The easiest temptation on social media is to follow people, blogs, websites, etc. who reinforce what we already believe.
More difficult is to follow those who have near the opposite point of view. The exceptions of when we do, it’s usually to laugh, scoff, or get offended by. We don’t do it to learn, and listen but to argue, sometimes in the hopes of convincing the opposition the rightness of our cause.
Too often, though, the opposition has no more desire to listen and learn than we do. In the end we give up, and return to our little echo chambers filled with people of like mind.
I don’t often read so-called news sites such as Vox, Slate or Salon. I find their news rife with too much bias for my taste.
Sometimes, however, I run into a headline that so intrigues me (and not in a good way), that I have to read it.
This is one such headline:
When I debate or discuss, I make sure I have truth and facts to back me up, otherwise, not only will I fail to convince, but I waste my time and that of my opposition.

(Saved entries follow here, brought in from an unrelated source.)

Relaxed structures from a DFT study of the gas-phase reaction HfCp2Cl2 + SiH(NH2)3 → HfHCpCl2 + Si(NH2)3(cyclo[CHCHCHCHCH]); second reactant: a molecular model of a hydride on nitride, surface modeled: silicon nitride

They can include metastable forms and fragments. Learned potentials proposed many of the starting structures.

A free molecule (5 C, 2 Cl, 6 H and 1 Hf atoms, singlet), relaxed in ωB97X-D3(BJ):
14
pbc="F F F"
Hf 1.323 0.225 -0.172
C -0.948 1.008 0.439
H -1.063 2.053 0.731
C -1.048 0.493 -0.88
H -1.28 1.066 -1.776
C -0.786 -0.901 -0.823
H -0.756 -1.584 -1.673
C -0.527 -1.247 0.528
H -0.274 -2.241 0.896
C -0.627 -0.065 1.309
H -0.462 0.011 2.384
Cl 2.403 1.567 1.426
Cl 2.673 -1.627 -0.691
H 1.374 1.242 -1.698

The products' complex (10 C, 2 Cl, 17 H, 1 Hf, 3 N and 1 Si atoms, singlet), relaxed in ωB97X-D3(BJ):
34
pbc="F F F"
Hf 0.108 0.368 2.008
C -1.509 1.333 3.628
H -1.568 2.419 3.693
C -2.267 0.503 2.765
H -3.028 0.835 2.063
C -1.841 -0.834 2.964
H -2.203 -1.713 2.43
C -0.852 -0.833 3.985
H -0.32 -1.708 4.356
C -0.647 0.501 4.394
H 0.072 0.844 5.137
C -0.149 -0.834 -1.747
H -0.795 -0.927 -0.86
C -0.87 -0.71 -3.049
H -1.662 0.016 -3.241
C -0.337 -1.587 -3.936
H -0.628 -1.699 -4.983
C 0.7 -2.371 -3.266
H 1.289 -3.162 -3.736
C 0.793 -1.97 -1.971
H 1.45 -2.379 -1.201
Cl 1.596 2.092 2.824
Cl 1.003 -1.868 1.667
N 0.048 2.257 -1.54
H -0.625 2.471 -0.82
H -0.199 2.664 -2.429
Si 0.852 0.752 -1.511
H -0.996 1.003 0.676
N 1.527 0.674 0.143
H 2.02 1.542 0.34
H 2.212 -0.074 0.219
N 2.058 0.785 -2.708
H 2.259 -0.021 -3.276
H 2.509 1.629 -3.018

I don’t argue with emotions, because emotions are not rational or logical. Too often they are baseless, and fleeting. Too often they are based on misunderstanding of a smattering of facts, and can do more harm than good when trying to debate a specific point.
As Ben Shapiro likes to say, “Facts don’t care about your feelings.”

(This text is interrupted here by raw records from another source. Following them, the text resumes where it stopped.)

Relaxed structures: Pb3CdSe4

In Pb3CdSe4, every Se atom was replaced by S or Te. Each began in the structure of Pb3CdSe4, and the atoms and the lattice relaxed within its symmetry.

Pb3CdSe4 (R-3m), relaxed in r2SCAN+rVV10:
{"group": "R-3m", "cell": {"a": 4.254, "c": 41.694}, "sites": [["Cd", "3a", 0, 0, 0], ["Pb", "3b", 0, 0, 0.5], ["Pb", "6c", 0, 0, 0.2534], ["Se", "6c", 0, 0, 0.1233], ["Se", "6c", 0, 0, 0.3693]]}

Pb3CdTe4 (R-3m), relaxed in r2SCAN+rVV10:
{"group": "R-3m", "cell": {"a": 4.51, "c": 44.137}, "sites": [["Cd", "3a", 0, 0, 0], ["Pb", "3b", 0, 0, 0.5], ["Pb", "6c", 0, 0, 0.2529], ["Te", "6c", 0, 0, 0.1235], ["Te", "6c", 0, 0, 0.3701]]}

Pb3CdS4 (R-3m), held on the lattice of Pb3CdSe4, relaxed in PBEsol:
{"group": "R-3m", "cell": {"a": 4.235, "c": 41.334}, "sites": [["Cd", "3a", 0, 0, 0], ["Pb", "3b", 0, 0, 0.5], ["Pb", "6c", 0, 0, 0.2536], ["S", "6c", 0, 0, 0.1232], ["S", "6c", 0, 0, 0.3689]]}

You can understand then, why I found this headline befuddling to say the least. Why would anyone give up facts in favor of emotion to win people to their side? It’s idiocy. And temporary.
Out of morbid curiosity, I decided to read the piece. Too many news websites love to write provocative headlines in order to get people to read it (such as me). Click-bait as it’s called. Often, however, the headlines can also be misleading to the point that the article ends up making the exact opposite point.
As a writer, I found a lot of the opinion piece objectionable such as using emotions as a weapon. It implies that the author doesn’t want to convince, but to manipulate. It read less like a professional article and more like a personal journal entry (kind of like this lovely blog entry). The author isn’t trying to make a specific point so much, but exploring his/her thoughts in order to discover that point.
Still, after weeding through the verbosity, I surmised the author’s overall point was not to give up on facts, per se, but to appeal to a person’s emotions with facts instead of presenting facts alone. It’s a valid point, because in this day and age, regardless of what side people take on an issue, they are so emotionally entrenched in their point of view, facts proving their contentions false won’t deter them.
The entire article can be found here.
It’s worth thinking about, and for me will be one heck of a challenge. I don’t argue emotionally. Only facts matter to me, because they’re immutable. Still, I have to see the other person’s emotional point of view, and try to understand it before I can debate a specific issue.
I have to learn how to speak their emotional language, otherwise communication will be near impossible.
If I hadn’t stepped out of my own self-imposed echo chamber, I wouldn’t have discovered, let alone considered the idea.